Evaluating Information – Applying the “Craap” Test

When you search for information, you’re going to find lots of it . . . but is it good information? You will have to determine that for yourself, and the CRAAP Test can help. The CRAAP Test is a list of questions to help you evaluate the information you find. Different criteria will be more or less important depending on your situation or need. Evaluation Criteria

Currency:

The timeliness of the information.

• When was the information published or posted?
• Has the information been revised or updated?
• Does your topic require current information, or will older sources work as well? Are the links functional?

Relevance:

The importance of the information for your needs.

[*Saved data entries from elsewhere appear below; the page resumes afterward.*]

crystal & symmetry & system & theory & remark & result & experimental value \\
\hline
NaTlSSe & I212121 & - & r2SCAN0 & - & computed band gap 2.58 eV & - \\
BeCdSi2As4 & I-4 & uniaxially strained by -0.75% along [001] & TPSSh & - & computed minimum vertical band gap 1.788 eV; strain energy 0.312 meV per atom; uniaxial stress σ (positive in tension) -0.586 GPa & - \\
Pb2CdSTe2 & P-3m1 & - & PET-OMat-S (machine-learned potential) & - & isotropic shear modulus μ (Hill approximation) 14.69 GPa; aggregate Young's modulus Y (VRH) 39.61 GPa; elastic constant C11 63.12 GPa; elastic constant C12 35.91 GPa; elastic constant C13 33.33 GPa; elastic constant C33 60.67 GPa & - \\
ZrAgZnIn & Cmm2 & - & SOGGA & - & DOS near E_F (about ±0.4 eV) 0.456 states/eV per atom & - \\
B2AsP & P-4m2 & - & LDA & - & average volume per atom 12.3 Å3/atom & - \\
B4N3P & Cm & - & r²SCAN & - & average electron effective mass 0.36 m_e & - \\
Ti2WIn & P4/mmm & - & r²SCAN & - & phonon-limited in-plane resistivity ρ_ab at 300 K 32.09 micro-ohm cm; phonon-limited resistivity along the c axis at 300 K 35.86 micro-ohm cm; electron-phonon interaction constant lambda 0.447; conduction-electron mean free path at 300 K 5.459 nm & - \\
SrCu2SiS3Se & P1 & (001) biaxial strain, ε = +1.6% & r²SCAN & - & average volume per atom 21.7 Å3/atom & - \\
GaAl3P2Bi2 & R3m & +1.5% biaxial strain in (0001), no Poisson relaxation & r²SCAN & without LO-TO splitting & highest Γ-point phonon frequency 420 cm⁻¹ & - \\
KRbLaSbSe4 & P2/m & - & r²SCAN & - & heat of formation -1.42 eV/atom & - \\
CrB-type VB & Cmcm & - & HSE06 & - & average volume per atom 8.8 Å3/atom & volume 9.16 Å³/atom (295 K, diffraction) \\
Ga3P2Sb & P3m1 & - & PBEsol & - & average volume per atom 22.8 Å3/atom & - \\
In2B5N6P & R3m & fixed Ga2B5N6P cell & rev-vdW-DF2 & - & DOS near E_F (about ±0.4 eV) 0.152 states/eV per atom & - \\
ScSbSe3 & P21/m & - & r²SCAN & - & Debye temperature from elastic constants 187.9 K & - \\
ScTa2Al4 & I4/mmm & - & HSE06 & - & elastic constant C33 292.9 GPa; elastic constant C44 90.85 GPa; Poisson's ratio (Voigt–Reuss–Hill average) 0.215; isotropic aggregate V_P 6.097 km s⁻¹; polycrystalline transverse sound velocity 3.672 km s⁻¹; Debye temperature from elastic constants 464.4 K & - \\
RuAgZnSn & F-43m & - & MACE-MPA-0 (machine-learned potential) & - & bulk modulus B 115 GPa & - \\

• Does the information relate to your topic or answer your question?
• Who is the intended audience?
• Is the information at an appropriate level (i.e. not too elementary or advanced for your needs)?
• Have you looked at a variety of sources before determining this is one you will use?
• Would you be comfortable citing this source in your research paper?

Authority:

The source of the information.

• Who is the author/publisher/source/sponsor?
• What are the author’s credentials or organizational affiliations?
• Is the author qualified to write on the topic?
• Is there contact information, such as a publisher or email address? Does the URL reveal anything about the author or source? examples: .com .edu .gov .org .net

 Accuracy:

The reliability, truthfulness and correctness of the content.

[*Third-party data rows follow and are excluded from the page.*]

Computed values

Q: What does r²SCAN give for Ti3InO (Cmcm)?
A: The bulk modulus is 141 GPa.

Q: What does r2SCAN+rVV10 give for Ti6ON2 (Pnnm)?
A: The bulk modulus is 209 GPa.

Q: What does r²SCAN give for Hf3TaRu4 (Im-3m)?
A: The bulk modulus is 225 GPa.

Q: What does r²SCAN give for Sc3Zr4N8 (P-1)?
A: The bulk modulus is 207 GPa.

Task: estimate the r²SCAN result for ThFeAl4 (Pmma).
Answer: bulk modulus 97 GPa

Q: What does r²SCAN give for Sr3Pd2Au3 (Cmcm)?
A: The bulk modulus is 41 GPa.

Task: estimate the r²SCAN result for YMoN3 (Pna21).
Answer: bulk modulus 168 GPa

Q: What does r²SCAN give for Sr4BiRuV6O22 (P1)?
A: The bulk modulus is 81 GPa.

Q: What does r2SCAN+rVV10 give for NaTlBi4 (Cmcm)?
A: The bulk modulus is 35 GPa.

Q: What does r²SCAN give for Sc5Ni4Ge6 (Immm)?
A: The bulk modulus is 121 GPa.

Q: What does r²SCAN give for RuIr3 (I4/mmm)?
A: The bulk modulus is 370 GPa.
Experimentally, Ir0.75Ru0.25 (alloy, Fm-3m) has a bulk modulus of 332 GPa (X-ray diffraction in a diamond anvil cell).

Task: estimate the r2SCAN+rVV10 result for Sc5Te8 (C2/m).
Answer: bulk modulus 39 GPa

• Where does the information come from?
• Is the information supported by evidence?
• Has the information been reviewed or refereed?
Can you verify any of the information in another source or from personal knowledge?
• Does the language or tone seem unbiased and free of emotion?
• Are there spelling, grammar or typographical errors?

Purpose:

The reason the information exists.

• What is the purpose of the information? Is it to inform, teach, sell, entertain or persuade?
• Do the authors/sponsors make their intentions or purpose clear?
• Is the information fact, opinion or propaganda?
• Does the point of view appear objective and impartial?
• Are there political, ideological, cultural, religious, institutional or personal biases?